The Paramount Group has enhanced its pilot training capability by acquiring four dual-seater Mirage F1s from the French government.



Paramount Aerospace Systems, a subsidiary of the Paramount Group, has been supporting a number of air forces around the world in the maintenance and technical operation of advanced fighter aircraft for many years. In this context, Paramount Aerospace Systems has been operating a pilot training capability from ab initio to advanced fighter training in South Africa and customer countries. The demand for these services is increasing due to the global shortage of well-trained military transport and combat pilots, according to Paramount.

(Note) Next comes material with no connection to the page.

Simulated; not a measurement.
{"formula": "Lu2GeI2", "space_group": "R-3m", "property": "relaxed structure and formation energy", "method": {"name": "r²SCAN+rVV10", "program": "our DFT code", "known_error": "On layered crystals in our tests, it missed measured formation enthalpies by 0.08 eV per atom and volumes by 1.9% on average. Its competing phases and elements may have used any of our builds. Put on one zero, their energies agreed within 0.13 meV per atom in nine of ten, but about one magnetic run in fifty ended in another state."}, "notes": ["The values with spin–orbit coupling rest on a further run, with no atom moved. All the others leave it out. In our tests on six compounds, our DFT code and VASP differed by 0.01 eV per atom on average in the coupling's effect on the formation energy.", "The hull is built from a list of measured and predicted phases of these elements, in the same method. Most of those were relaxed by a learned potential and then loosely by DFT, which in a few left the potential's cell as it was.", "With spin–orbit coupling a gap in r²SCAN+rVV10 is usually too narrow, so it needn't be nearer the real one than the gap without."], "caution": "Some of these results are doubtful; see the notes after them.", "values": {"formation_energy_eV_per_atom": -1.324, "energy_above_hull_meV_per_atom": 0, "cohesive_energy_eV_per_atom": 4.55, "band_gap_eV": 0.34, "gap_is_direct": false, "least_direct_gap_eV": 0.87, "density_g_per_cm3": 7.34, "volume_Å3_per_atom": 30.62, "magnetic_order": "none", "formation_energy_with_spin_orbit_eV_per_atom": -1.311, "band_gap_with_spin_orbit_eV": 0.23, "least_direct_gap_with_spin_orbit_eV": 0.86, "dimensions_of_bonding": 2, "is_polar": false, "nearest_neighbours_Å": {"Lu–Ge": 2.81, "Lu–I": 3.09}, "neighbours": {"Lu": "3 Ge at 2.81 Å and 3 I at 3.09 Å", "Ge": "6 Lu at 2.81 Å [octahedron, angles 86 to 94°]", "I": "3 Lu at 3.09 Å"}, "shortest_distances_of_other_pairs_Å": {"Lu–Lu": 3.82}, "lowest_mixture_of_other_formulas": [{"formula": "Lu6Ge3I5", "space_group": "C2/m", "share_of_atoms": 0.7, "formation_energy_eV_per_atom": -1.233, "structure_is_by_analogy": true}, {"formula": "LuI3", "space_group": "R-3", "share_of_atoms": 0.2, "formation_energy_eV_per_atom": -1.539, "structure_is_by_analogy": true}, {"formula": "LuGe", "space_group": "Pnma", "share_of_atoms": 0.1, "formation_energy_eV_per_atom": -0.908, "structure_is_by_analogy": true}], "energy_above_that_mixture_meV_per_atom": -62}, "structure": {"cell": {"a": 4.124, "c": 31.185}, "sites": [["Lu", "6c", 0, 0, 0.3812], ["Ge", "3a", 0, 0, 0], ["I", "6c", 0, 0, 0.2223]], "relaxed_in": "r²SCAN+rVV10", "before_relaxation": {"source": "a calculated one, made by putting other elements into a structure from the Materials Project or the Crystallography Open Database and relaxing it with the learned potential PET-OMat", "space_group": "R-3m", "cell": {"a": 4.156, "c": 33.479}, "sites": [["Lu", "6c", 0, 0, 0.378], ["Ge", "3a", 0, 0, 0], ["I", "6c", 0, 0, 0.2292]]}}, "notes_on_the_results": {"notes": ["DFT reaches this structure both by itself and after a learned potential has taken the relaxation's first steps. No distortion of lower symmetry was looked for, except any that an order of spins or orbitals brings, so the crystal may be unstable against one.", "With a gap as narrow as this crystal's, r²SCAN+rVV10 can put the wrong valley lowest, as it does in Ge.", "Through its 3 I, Lu shares corners with 6 Lu (Lu–I–Lu 84°). That count leaves out Ge.", "The strongest bonds, judged by their lengths, form layers, and the shortest contact between those is I–I at 4.21 Å.", "The formation energy is relative to hcp Lu (ferromagnetic in r²SCAN+rVV10, unlike the real metal; the moments lower that metal by about 25 meV per Lu atom), diamond Ge and solid I₂.", "Another structure of this formula, one built by analogy with a form of La₂GeI₂, in space group P-3m1, lies 1 meV per atom above the crystal, which counts as a tie, and has nearly the same volume.", "The relaxed crystal is itself among the listed phases, one built by analogy with a form of Y₂GeI₂.", "No moments survive from a start with parallel spins.", "The band gap is indirect, from Γ to the zone-boundary point k = (0.5, 0, 0.5). The least direct gap lies at the zone-boundary point k = (0.5, 0, 0.5). Here k is in the reciprocal axes of the conventional cell.", "In r²SCAN+rVV10, a gap as narrow as this crystal's is often half the real one, or less."]}, "run_times": {"relaxation_and_ground_state": ["Our DFT code, r²SCAN+rVV10 single point, 7 runs (5 atoms): from 4 s (100 k-points) to 14 s (392 k-points) on 4 vCPUs (Intel Xeon), summing to 49 s.", "Our DFT code, r²SCAN+rVV10 relaxation, 4 runs (5 atoms): from 7 s (100 k-points, 4 steps) to 14 s (338 k-points, 3 steps) on 4 vCPUs, summing to 43 s.", "Our DFT code, r²SCAN+rVV10 single point with band energies (5 atoms, 169 k-points, bands at 89 k-points): 5 s on 16 vCPUs (AMD EPYC).", "Our DFT code, r²SCAN+rVV10 single point with band energies (5 atoms, 169 k-points, bands at 8 k-points): 10 s on 4 vCPUs (Intel Xeon Platinum 8488C).", "Our DFT code, r²SCAN+rVV10+SOC single point with band energies (5 atoms, 100 k-points, bands at 8 k-points): 6 s on 16 vCPUs (AMD EPYC).", "Our DFT code, r²SCAN+rVV10+SOC single point with band energies (5 atoms, 100 k-points, with a search for the band edges over many further k-points): 18 s on 4 vCPUs (Intel Xeon 6975P-C).", "Together these used 11 vCPU-minutes."]}}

To increase its training capability, Paramount Aerospace Systems negotiated with the French government to acquire four dual-seater Mirage F1s. These aircraft are compatible with the existing fleet of Mirage F1s that were acquired by the Paramount Group from the South African government. In 2003, the South African Air Force put 21 F1 aircraft up for disposal by way of Armscor. Paramount purchased the entire Mirage F1 package, including airframes, spares and support equipment in 2006. A number of these aircraft have since been sold to Gabon and Congo-Brazzaville.

Paramount carries out full airframe and engine overhauls of the F1, as well as upgrades to its avionics and mission systems.

Brian Greyling, CEO of Paramount Aerospace Systems said: “One of the most important trends in today’s military aviation market is the increasing utilisation of legacy aircraft for adversary training by air forces. The new acquisition of the Mirage F1 aircraft will inject additional ‘top gun’ capability into Paramount Group’s advanced pilot training programmes. Paramount Aerospace Systems is the only privately-owned aerospace company in the world that is capable of offering military type aircraft training from ab initio to supersonic fighter capability.”

Ivor Ichikowitz, Group Chairman of Paramount Group, said: “The global economic slowdown has reduced the defence budgets of most countries in the world, resulting in cuts across many defence sectors, including aircraft, naval vessels and military vehicles. Such budgetary constraints are driving the decrease in procurement of new military aircraft, helicopters and UAVs and place huge emphasis on more affordable solutions such as maintenance, repair and modernisation of existing equipment and the associated training requirements.”